TEXT FOR ANALYSIS:
↓↓↓

Gary Paul Nabhan takes the reader on a vivid and far-ranging journey across time and space in this fascinating look at the relationship between the spice trade and culinary imperialism. Drawing on his own family’s history as spice traders, as well as travel narratives, historical accounts, and his expertise as an ethnobotanist, Nabhan describes the critical roles that Semitic peoples and desert floras had in setting the stage for globalized spice trade.

Traveling along four prominent trade routes—the Silk Road, the Frankincense Trail, the Spice Route, and the Camino Real (for chiles and chocolate)—Nabhan follows the caravans of itinerant spice merchants from the frankincense-gathering grounds and ancient harbors of the Arabian Peninsula to the port of Zayton on the China Sea to Santa Fe in the southwest United States. His stories, recipes, and linguistic analyses of cultural diffusion routes reveal the extent to which aromatics such as cumin, cinnamon, saffron, and peppers became adopted worldwide as signature ingredients of diverse cuisines. Cumin, Camels, and Caravans demonstrates that two particular desert cultures often depicted in constant conflict—Arabs and Jews—have spent much of their history collaborating in the spice trade and suggests how a more virtuous multicultural globalized society may be achieved in the future.

↑↑↑

According to the book description of Cumin, Camels, and Caravans, which trade route does Nabhan follow for chiles and chocolate?

DATA TO EXAMINE:
↓↓↓

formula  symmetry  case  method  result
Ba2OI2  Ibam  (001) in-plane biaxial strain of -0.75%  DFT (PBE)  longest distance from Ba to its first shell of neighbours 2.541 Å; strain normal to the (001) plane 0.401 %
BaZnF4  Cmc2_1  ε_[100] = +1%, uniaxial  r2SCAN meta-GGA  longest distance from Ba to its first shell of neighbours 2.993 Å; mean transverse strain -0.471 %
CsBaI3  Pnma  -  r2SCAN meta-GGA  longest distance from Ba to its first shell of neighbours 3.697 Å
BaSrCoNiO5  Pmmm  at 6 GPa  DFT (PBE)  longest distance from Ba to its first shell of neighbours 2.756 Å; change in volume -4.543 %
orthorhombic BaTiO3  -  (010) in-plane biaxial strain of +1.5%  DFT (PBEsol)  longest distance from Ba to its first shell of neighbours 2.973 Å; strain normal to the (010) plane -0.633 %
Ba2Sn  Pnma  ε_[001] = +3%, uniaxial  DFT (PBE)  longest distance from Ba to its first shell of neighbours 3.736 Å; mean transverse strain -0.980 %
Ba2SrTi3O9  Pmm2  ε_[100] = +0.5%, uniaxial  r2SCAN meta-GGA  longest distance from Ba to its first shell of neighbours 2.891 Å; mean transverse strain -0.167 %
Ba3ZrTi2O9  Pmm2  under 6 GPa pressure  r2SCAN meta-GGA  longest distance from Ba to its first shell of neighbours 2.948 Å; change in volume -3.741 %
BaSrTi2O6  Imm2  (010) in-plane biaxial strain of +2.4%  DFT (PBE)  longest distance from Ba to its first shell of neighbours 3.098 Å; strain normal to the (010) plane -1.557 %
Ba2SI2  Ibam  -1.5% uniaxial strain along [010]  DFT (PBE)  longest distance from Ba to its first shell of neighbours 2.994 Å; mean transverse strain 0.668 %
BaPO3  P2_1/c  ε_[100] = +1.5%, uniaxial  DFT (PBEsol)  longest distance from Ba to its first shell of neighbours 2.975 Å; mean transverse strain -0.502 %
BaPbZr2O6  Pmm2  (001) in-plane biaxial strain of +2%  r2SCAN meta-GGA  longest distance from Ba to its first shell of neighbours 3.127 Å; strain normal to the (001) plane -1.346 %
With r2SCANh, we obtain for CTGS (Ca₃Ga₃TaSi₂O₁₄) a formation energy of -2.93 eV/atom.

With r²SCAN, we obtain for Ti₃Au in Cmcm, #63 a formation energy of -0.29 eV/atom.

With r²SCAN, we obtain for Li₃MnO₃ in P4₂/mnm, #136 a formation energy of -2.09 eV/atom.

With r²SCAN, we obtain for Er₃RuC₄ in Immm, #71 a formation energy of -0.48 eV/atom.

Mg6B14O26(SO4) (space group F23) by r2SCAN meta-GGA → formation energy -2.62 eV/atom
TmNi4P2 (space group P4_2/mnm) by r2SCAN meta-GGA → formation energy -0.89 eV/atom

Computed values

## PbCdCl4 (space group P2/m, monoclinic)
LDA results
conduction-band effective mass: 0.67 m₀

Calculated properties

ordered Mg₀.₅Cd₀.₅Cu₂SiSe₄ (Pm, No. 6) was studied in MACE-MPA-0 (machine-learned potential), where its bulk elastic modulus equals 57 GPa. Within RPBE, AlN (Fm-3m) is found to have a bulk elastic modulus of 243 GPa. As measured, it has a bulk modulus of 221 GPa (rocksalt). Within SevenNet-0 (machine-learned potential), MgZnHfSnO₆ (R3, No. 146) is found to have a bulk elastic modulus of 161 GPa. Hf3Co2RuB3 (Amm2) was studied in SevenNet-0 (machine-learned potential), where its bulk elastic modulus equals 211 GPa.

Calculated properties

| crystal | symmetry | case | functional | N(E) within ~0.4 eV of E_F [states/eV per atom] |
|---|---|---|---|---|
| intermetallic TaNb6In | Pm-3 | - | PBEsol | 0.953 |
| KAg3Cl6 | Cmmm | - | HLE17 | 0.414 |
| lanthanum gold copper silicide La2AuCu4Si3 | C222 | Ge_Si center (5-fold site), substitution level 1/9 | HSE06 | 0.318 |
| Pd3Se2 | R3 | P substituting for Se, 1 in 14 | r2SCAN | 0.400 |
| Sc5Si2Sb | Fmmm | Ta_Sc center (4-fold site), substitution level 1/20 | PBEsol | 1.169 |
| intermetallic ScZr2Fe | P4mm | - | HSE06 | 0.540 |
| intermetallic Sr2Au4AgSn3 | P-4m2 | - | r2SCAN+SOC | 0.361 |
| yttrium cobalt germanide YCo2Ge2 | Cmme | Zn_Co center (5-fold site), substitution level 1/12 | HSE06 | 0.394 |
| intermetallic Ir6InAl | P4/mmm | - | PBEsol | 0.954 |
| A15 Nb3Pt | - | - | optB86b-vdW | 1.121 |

↑↑↑
↓↓↓

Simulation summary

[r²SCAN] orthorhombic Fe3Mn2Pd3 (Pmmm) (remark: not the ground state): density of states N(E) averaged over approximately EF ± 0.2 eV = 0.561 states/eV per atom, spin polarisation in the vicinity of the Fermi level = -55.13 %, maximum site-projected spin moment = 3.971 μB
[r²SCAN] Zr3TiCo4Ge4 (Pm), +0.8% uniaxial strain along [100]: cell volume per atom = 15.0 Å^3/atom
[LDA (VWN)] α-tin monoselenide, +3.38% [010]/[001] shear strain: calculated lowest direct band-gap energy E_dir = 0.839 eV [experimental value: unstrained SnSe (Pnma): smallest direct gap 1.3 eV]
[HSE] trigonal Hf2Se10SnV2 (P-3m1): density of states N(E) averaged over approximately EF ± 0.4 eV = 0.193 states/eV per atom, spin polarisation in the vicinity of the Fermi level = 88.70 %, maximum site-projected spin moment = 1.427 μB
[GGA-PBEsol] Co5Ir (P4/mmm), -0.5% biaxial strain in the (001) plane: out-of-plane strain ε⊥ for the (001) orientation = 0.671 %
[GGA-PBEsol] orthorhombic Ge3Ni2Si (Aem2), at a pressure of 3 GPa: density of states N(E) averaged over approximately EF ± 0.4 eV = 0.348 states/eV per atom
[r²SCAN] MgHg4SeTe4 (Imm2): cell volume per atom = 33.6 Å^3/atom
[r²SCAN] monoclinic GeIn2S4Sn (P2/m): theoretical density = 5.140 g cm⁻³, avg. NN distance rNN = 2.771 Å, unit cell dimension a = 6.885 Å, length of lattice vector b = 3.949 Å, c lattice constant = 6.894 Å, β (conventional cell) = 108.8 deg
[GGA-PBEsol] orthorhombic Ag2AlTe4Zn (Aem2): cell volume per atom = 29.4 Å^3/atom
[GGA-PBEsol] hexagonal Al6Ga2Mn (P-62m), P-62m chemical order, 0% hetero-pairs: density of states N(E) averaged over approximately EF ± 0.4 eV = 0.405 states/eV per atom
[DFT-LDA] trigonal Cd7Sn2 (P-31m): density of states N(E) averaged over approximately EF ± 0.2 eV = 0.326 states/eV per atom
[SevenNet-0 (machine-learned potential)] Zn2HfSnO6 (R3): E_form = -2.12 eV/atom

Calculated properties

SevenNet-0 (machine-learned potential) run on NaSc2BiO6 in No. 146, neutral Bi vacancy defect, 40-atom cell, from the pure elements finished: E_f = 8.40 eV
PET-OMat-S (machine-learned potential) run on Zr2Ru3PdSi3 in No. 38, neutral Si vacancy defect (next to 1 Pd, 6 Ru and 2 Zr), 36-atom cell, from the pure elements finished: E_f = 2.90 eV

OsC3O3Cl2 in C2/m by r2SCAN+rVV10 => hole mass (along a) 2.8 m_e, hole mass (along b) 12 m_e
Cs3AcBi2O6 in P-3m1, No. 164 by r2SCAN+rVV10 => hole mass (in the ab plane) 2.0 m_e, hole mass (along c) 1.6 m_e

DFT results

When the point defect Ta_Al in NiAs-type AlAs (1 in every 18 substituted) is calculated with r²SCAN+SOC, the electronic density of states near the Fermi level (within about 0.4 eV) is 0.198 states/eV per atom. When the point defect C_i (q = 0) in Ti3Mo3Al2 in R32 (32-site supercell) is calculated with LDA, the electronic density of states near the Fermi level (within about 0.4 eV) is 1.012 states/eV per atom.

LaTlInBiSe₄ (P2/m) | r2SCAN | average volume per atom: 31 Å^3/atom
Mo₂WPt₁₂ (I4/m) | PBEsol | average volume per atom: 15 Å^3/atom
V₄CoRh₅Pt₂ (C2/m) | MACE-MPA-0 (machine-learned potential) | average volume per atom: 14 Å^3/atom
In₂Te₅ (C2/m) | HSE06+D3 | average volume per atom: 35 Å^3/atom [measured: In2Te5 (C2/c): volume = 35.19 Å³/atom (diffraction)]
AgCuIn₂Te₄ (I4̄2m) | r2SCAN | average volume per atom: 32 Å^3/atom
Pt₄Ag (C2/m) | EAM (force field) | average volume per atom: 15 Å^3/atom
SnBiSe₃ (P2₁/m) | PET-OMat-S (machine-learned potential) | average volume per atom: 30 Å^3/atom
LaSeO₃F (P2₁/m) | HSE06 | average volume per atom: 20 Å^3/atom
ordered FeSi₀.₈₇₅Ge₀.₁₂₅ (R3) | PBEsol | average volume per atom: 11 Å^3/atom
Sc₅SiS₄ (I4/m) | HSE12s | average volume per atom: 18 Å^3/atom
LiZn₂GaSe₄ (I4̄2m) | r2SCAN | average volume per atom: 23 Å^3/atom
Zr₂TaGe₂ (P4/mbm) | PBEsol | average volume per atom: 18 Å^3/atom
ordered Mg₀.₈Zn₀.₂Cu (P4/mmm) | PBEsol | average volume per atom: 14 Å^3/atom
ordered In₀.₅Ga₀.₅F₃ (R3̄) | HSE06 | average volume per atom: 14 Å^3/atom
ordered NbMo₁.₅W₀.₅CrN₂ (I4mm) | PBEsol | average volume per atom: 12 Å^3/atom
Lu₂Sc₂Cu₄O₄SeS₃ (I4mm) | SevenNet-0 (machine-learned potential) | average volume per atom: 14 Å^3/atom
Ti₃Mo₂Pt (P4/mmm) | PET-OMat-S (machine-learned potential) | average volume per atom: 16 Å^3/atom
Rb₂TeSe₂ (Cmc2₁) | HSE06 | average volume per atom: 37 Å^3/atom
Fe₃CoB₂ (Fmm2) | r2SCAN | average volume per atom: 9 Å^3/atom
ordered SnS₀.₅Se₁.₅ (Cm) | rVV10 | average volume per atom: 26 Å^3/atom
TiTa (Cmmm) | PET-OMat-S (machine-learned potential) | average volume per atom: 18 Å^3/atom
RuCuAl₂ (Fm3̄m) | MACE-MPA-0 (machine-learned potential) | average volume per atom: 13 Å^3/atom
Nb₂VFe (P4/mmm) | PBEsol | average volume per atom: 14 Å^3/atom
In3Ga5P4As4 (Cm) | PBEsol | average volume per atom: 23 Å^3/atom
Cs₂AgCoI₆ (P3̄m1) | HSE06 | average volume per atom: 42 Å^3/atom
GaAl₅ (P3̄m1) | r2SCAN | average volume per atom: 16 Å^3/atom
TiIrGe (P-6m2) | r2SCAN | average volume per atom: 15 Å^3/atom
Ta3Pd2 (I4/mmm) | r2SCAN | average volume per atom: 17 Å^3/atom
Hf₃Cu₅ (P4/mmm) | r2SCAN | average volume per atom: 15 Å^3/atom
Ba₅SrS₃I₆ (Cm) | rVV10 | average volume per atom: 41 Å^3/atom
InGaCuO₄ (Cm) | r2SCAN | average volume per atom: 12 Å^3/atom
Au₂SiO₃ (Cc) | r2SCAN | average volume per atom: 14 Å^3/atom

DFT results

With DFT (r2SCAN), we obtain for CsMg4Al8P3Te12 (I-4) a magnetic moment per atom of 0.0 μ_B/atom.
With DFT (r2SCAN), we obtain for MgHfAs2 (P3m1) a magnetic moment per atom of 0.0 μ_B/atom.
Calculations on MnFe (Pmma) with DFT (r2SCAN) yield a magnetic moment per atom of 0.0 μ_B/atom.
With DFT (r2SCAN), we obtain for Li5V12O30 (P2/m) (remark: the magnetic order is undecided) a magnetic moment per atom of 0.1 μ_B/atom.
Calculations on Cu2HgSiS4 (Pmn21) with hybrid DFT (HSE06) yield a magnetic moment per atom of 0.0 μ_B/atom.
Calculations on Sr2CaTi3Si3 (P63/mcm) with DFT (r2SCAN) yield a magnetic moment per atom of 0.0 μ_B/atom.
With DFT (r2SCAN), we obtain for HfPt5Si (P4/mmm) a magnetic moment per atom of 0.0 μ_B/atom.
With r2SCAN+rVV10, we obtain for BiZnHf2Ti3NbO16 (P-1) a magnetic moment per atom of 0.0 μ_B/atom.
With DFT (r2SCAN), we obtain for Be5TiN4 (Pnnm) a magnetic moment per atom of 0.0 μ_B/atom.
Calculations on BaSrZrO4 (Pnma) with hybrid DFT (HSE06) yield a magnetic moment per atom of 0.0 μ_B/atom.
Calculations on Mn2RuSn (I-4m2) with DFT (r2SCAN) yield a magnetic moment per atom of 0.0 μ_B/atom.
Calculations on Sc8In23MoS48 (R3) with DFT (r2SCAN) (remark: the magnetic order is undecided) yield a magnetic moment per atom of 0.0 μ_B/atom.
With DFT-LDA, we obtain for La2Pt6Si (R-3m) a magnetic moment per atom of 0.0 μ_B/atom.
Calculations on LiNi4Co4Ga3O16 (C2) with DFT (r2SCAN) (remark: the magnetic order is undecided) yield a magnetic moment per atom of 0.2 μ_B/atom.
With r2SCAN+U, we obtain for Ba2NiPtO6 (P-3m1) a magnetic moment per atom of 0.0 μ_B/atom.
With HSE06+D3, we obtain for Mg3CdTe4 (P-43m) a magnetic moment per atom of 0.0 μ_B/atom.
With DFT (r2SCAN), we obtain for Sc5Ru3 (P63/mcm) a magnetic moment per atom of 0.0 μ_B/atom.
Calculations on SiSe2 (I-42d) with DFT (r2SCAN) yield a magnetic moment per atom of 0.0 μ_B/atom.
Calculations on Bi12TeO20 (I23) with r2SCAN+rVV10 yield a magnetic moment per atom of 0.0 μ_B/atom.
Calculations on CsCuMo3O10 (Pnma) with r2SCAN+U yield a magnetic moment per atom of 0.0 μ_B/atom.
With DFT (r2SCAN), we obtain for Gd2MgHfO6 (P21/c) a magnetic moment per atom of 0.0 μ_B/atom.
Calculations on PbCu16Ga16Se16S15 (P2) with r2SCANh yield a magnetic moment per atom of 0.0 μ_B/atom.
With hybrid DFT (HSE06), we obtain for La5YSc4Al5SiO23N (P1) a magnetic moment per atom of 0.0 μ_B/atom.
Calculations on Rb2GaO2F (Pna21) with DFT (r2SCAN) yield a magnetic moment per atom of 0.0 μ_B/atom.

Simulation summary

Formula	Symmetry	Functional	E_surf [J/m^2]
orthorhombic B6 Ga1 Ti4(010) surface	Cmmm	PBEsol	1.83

↑↑↑

TASK ANSWER: The Camino Real.